This report was provided by real estate services firm N.A.I. Capital Commercial

Toward the yearend, Southern California witnessed a decline in office building sales, signaling a shift in individual markets. The slowdown in significant office asset transactions became evident, with total sales volume in 2023 reaching approximately $3.9 bil as of December, down 44.1% from 2022. This marked the slowest year in both dollar volume and the number of properties sold since the Great Recession.

The Federal Reserve played a pivotal role in this trend by raising interest rates four times during the year, starting from March 2022. Despite the Fed's current pause in rate hikes, the decision has led to a decline in the sales volume of office real estate.
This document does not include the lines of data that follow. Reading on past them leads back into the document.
Calculated properties

Within DFT (r2SCAN), La₂CuIn₃ (P6/mmm) is found to have a mean atomic volume of 27 Å3/atom.
Within DFT (r2SCAN), MnGa₂Si₃ (Cmmm) is found to have a magnetization M of 0.0 Bohr magnetons per atom.
Within hybrid DFT (HSE06), Cd₂BeTe₃ (Cmc2₁) is found to have a calculated minimum direct energy gap of 2.26 eV, a theoretical density of 5.64 g/cc and an E_hull (compound itself excluded from the hull) of 22 meV atom⁻¹.
Within DFT (r2SCAN), Nb₄Mn₆BeZn (P3̄m1) is found to have a largest atom-resolved magnetic moment of 2.93 μ_B, a spontaneous magnetization of 0.00 T, an absolute DOS spin polarization at EF of 0.00 % and an energy of the lowest non-ferromagnetic order relative to the ferromagnetic state of -208 meV per magnetic atom.
FeNi₃Ge₃As (Pm) was studied in DFT (r2SCAN), where its shear modulus μ equals 73 GPa and its Young modulus equals 186 GPa.
Within DFT (r2SCAN), Mn₂Ga₃ (P4/mmm) is found to have an incompressibility of 80 GPa.
Within r2SCAN+rVV10, Fe3TaSe5 (P-1) is found to have a formation energy per atom of -0.5 eV/atom.
Within r2SCAN+rVV10, BeFe(SCN)₄ (P2/m) is found to have a formation energy per atom of 0.1 eV/atom.
Within DFT (r2SCAN), the (201) surface of ZrNb₅C₅ (C2/m) is found to have a surface formation energy of 2.3 J/m2.
TiGeNbTe4 (Cm) was studied in r2SCAN+rVV10, where its formation energy per atom equals -0.4 eV/atom.
Co₂SnF₆ (C2/c) was studied in r2SCAN+U+rVV10, where its magnetization M equals 0.0 Bohr magnetons per atom.
CaCuMgVSe₄ (R3m) was studied in DFT (r2SCAN) (remark: the magnetic order is undecided), where its magnetization M equals 0.3 Bohr magnetons per atom.
CrSBr (Pmmn) was studied in r2SCAN+rVV10 fit to orders, where its magnon bandwidth W from a fit to the energies of magnetic configurations equals 81 meV, its paramagnetic Curie temperature θp by total-energy mapping of magnetic orders equals 330 K and its MFA critical temperature from a fit to different magnetic orderings equals 330 K. When it is measured, the highest magnon energy is 45 meV (roughly, by inelastic neutron scattering, on single crystals).
Within r2SCAN+U, Ba3VO4(PO4) (R3m) is found to have a calculated band-gap energy of 4.2 eV.
Within r2SCAN+U+rVV10, W₂MoO₇ (Cmmm) is found to have a magnetization M of 0.4 Bohr magnetons per atom.
Within DFT (r2SCAN), AgTiF6 (P-1) is found to have a stabilisation energy of the lowest-energy order found (collinear or non-collinear) with respect to the candidate's own magnetic order of 0.0 meV per magnetic atom, a frozen-geometry noncollinear (NCL) energy gain of 0.0 meV per magnetic atom, an energy gain of noncollinear order over the lowest collinear state of 0.0 meV per magnetic atom, an E(lowest coplanar or collinear) − E(noncoplanar) of 0.0 meV per magnetic atom, an energy of the FM state above the lowest magnetic order (collinear or noncollinear) of 5 meV per magnetic atom and a magnetization allowing for noncollinear spins of 0.00 T.
Be₄Mn₂B₂O₁₁ (Cc) was studied in hybrid DFT (HSE06), where its magnetization M equals 0.0 Bohr magnetons per atom.
Within DFT (r2SCAN), La₂NiN₂ (I4/mmm) is found to have a theoretical density of 7.11 g/cc, an E_hull (compound itself excluded from the hull) of -27 meV atom⁻¹, an E_coh per atom of 5.67 eV/atom and a D(EF) of 0.18 per eV per atom.
Cr2ZrSe5 (Cmc21) was studied in r2SCAN+rVV10, where its formation energy per atom equals -1.1 eV/atom.
Within DFT (r2SCAN), BaMgMnN₂ (P4/nmm) is found to have a formation energy per atom of -0.7 eV/atom.
Within r2SCAN+rVV10, Ge₅Te₃ (P2₁/m) is found to have a mean atomic volume of 29 Å3/atom.
The (10-10) surface of Li5NiN2 (P6/mmm) was studied in DFT (r2SCAN), where its work function Φ equals 1.8 eV.
RbBeSb (P2₁3) was studied in DFT (r2SCAN), where its formation energy per atom equals -0.2 eV/atom.
Within r2SCAN+U+rVV10, Ba4MgScRuMoO12 (Pmmn) is found to have a calculated band-gap energy of 1.2 eV.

Recent data indicates a slowdown in growth and a moderation in inflation, as observed in the price per square foot for office buildings, which has experienced a significant 32.4% decrease from the previous year.

Market -- # of Transactions -- $ Sales Volume -- Building SF -- Average Price Per Bldg SF -- Average Cap Rate

Los Angeles County -- 305 -- $2,442,261,517 -- 9,809,878 -- $295 -- 5.6%
Inland Empire -- 131 -- $250,103,773 -- 1,449,409 -- $179 -- 5.6%
Orange County -- 135 -- $1,044,136,037 -- 5,686,888 -- $220 -- 5.7%
Ventura County -- 39 -- $129,337,990 -- 704,183 -- $198 -- 6.4%

Total SoCal -- 610 -- $3,865,839,317 -- 17,650,358 -- $223 -- 5.8%

The downturn in transaction volume and asset re-pricing has left its mark on every market, making it challenging to distinguish between relative winners and losers. From major urban centers to smaller suburban areas, its pervasive impact is evident. However, one thing is certain: this downturn is not akin to the financial crisis of the Great Recession.

Los Angeles County

In Los Angeles County, the average cap rate for office properties in 2023 increased by 60 basis points from the previous year, averaging 5.6%—a notable shift from the peak of 7.2% in 2011 during the recovery from the Great Recession. Despite this rise, Los Angeles County maintains a dominant market share, currently representing 63.2% of Southern California's office sales volume. Concurrently, with the uptick in cap rates, the average price per building square foot sold at $295/sf has experienced a notable decline, dropping by 40.5% year over year. Sales volume also decreased by 42% to $2.4 bil.

Inland Empire

In the Inland Empire, the average price per square foot for office buildings sold experienced the lowest rate of decline in Southern California, dropping 11.9% year over year to $179/sf. However, sales volume plummeted by 59.6% from the previous year to $250 mil. Unlike the peak of 8.9% cap rates in 2009 during the Great Recession, the Inland Empire has undergone significant changes in office investment, currently averaging cap rates at 5.6%.

Orange County

In Orange County, the average price per square foot for office buildings declined by 32.7% year over year, reaching $220/sf. Sales volume plummeted to little more than $1 billion, down 38.4% from the previous year, as investors await improvements in the economy or capital markets before committing to transactions. In contrast to the peak of 8.5% cap rates in 2010 during the Great Recession, Orange County has seen office investment demand, with cap rates currently at 5.7%.

Ventura County

As the smallest investment office market, Ventura County experienced the largest decline in sales volume, plummeting to less than $130 mil, down 67% from the previous year, as investors stayed on the sidelines. The average price per square foot for office buildings sold declined by 32.5% year over year, reaching $198/sf. In comparison to the other office markets in Southern California, the average cap rate is also the highest at 6.4%.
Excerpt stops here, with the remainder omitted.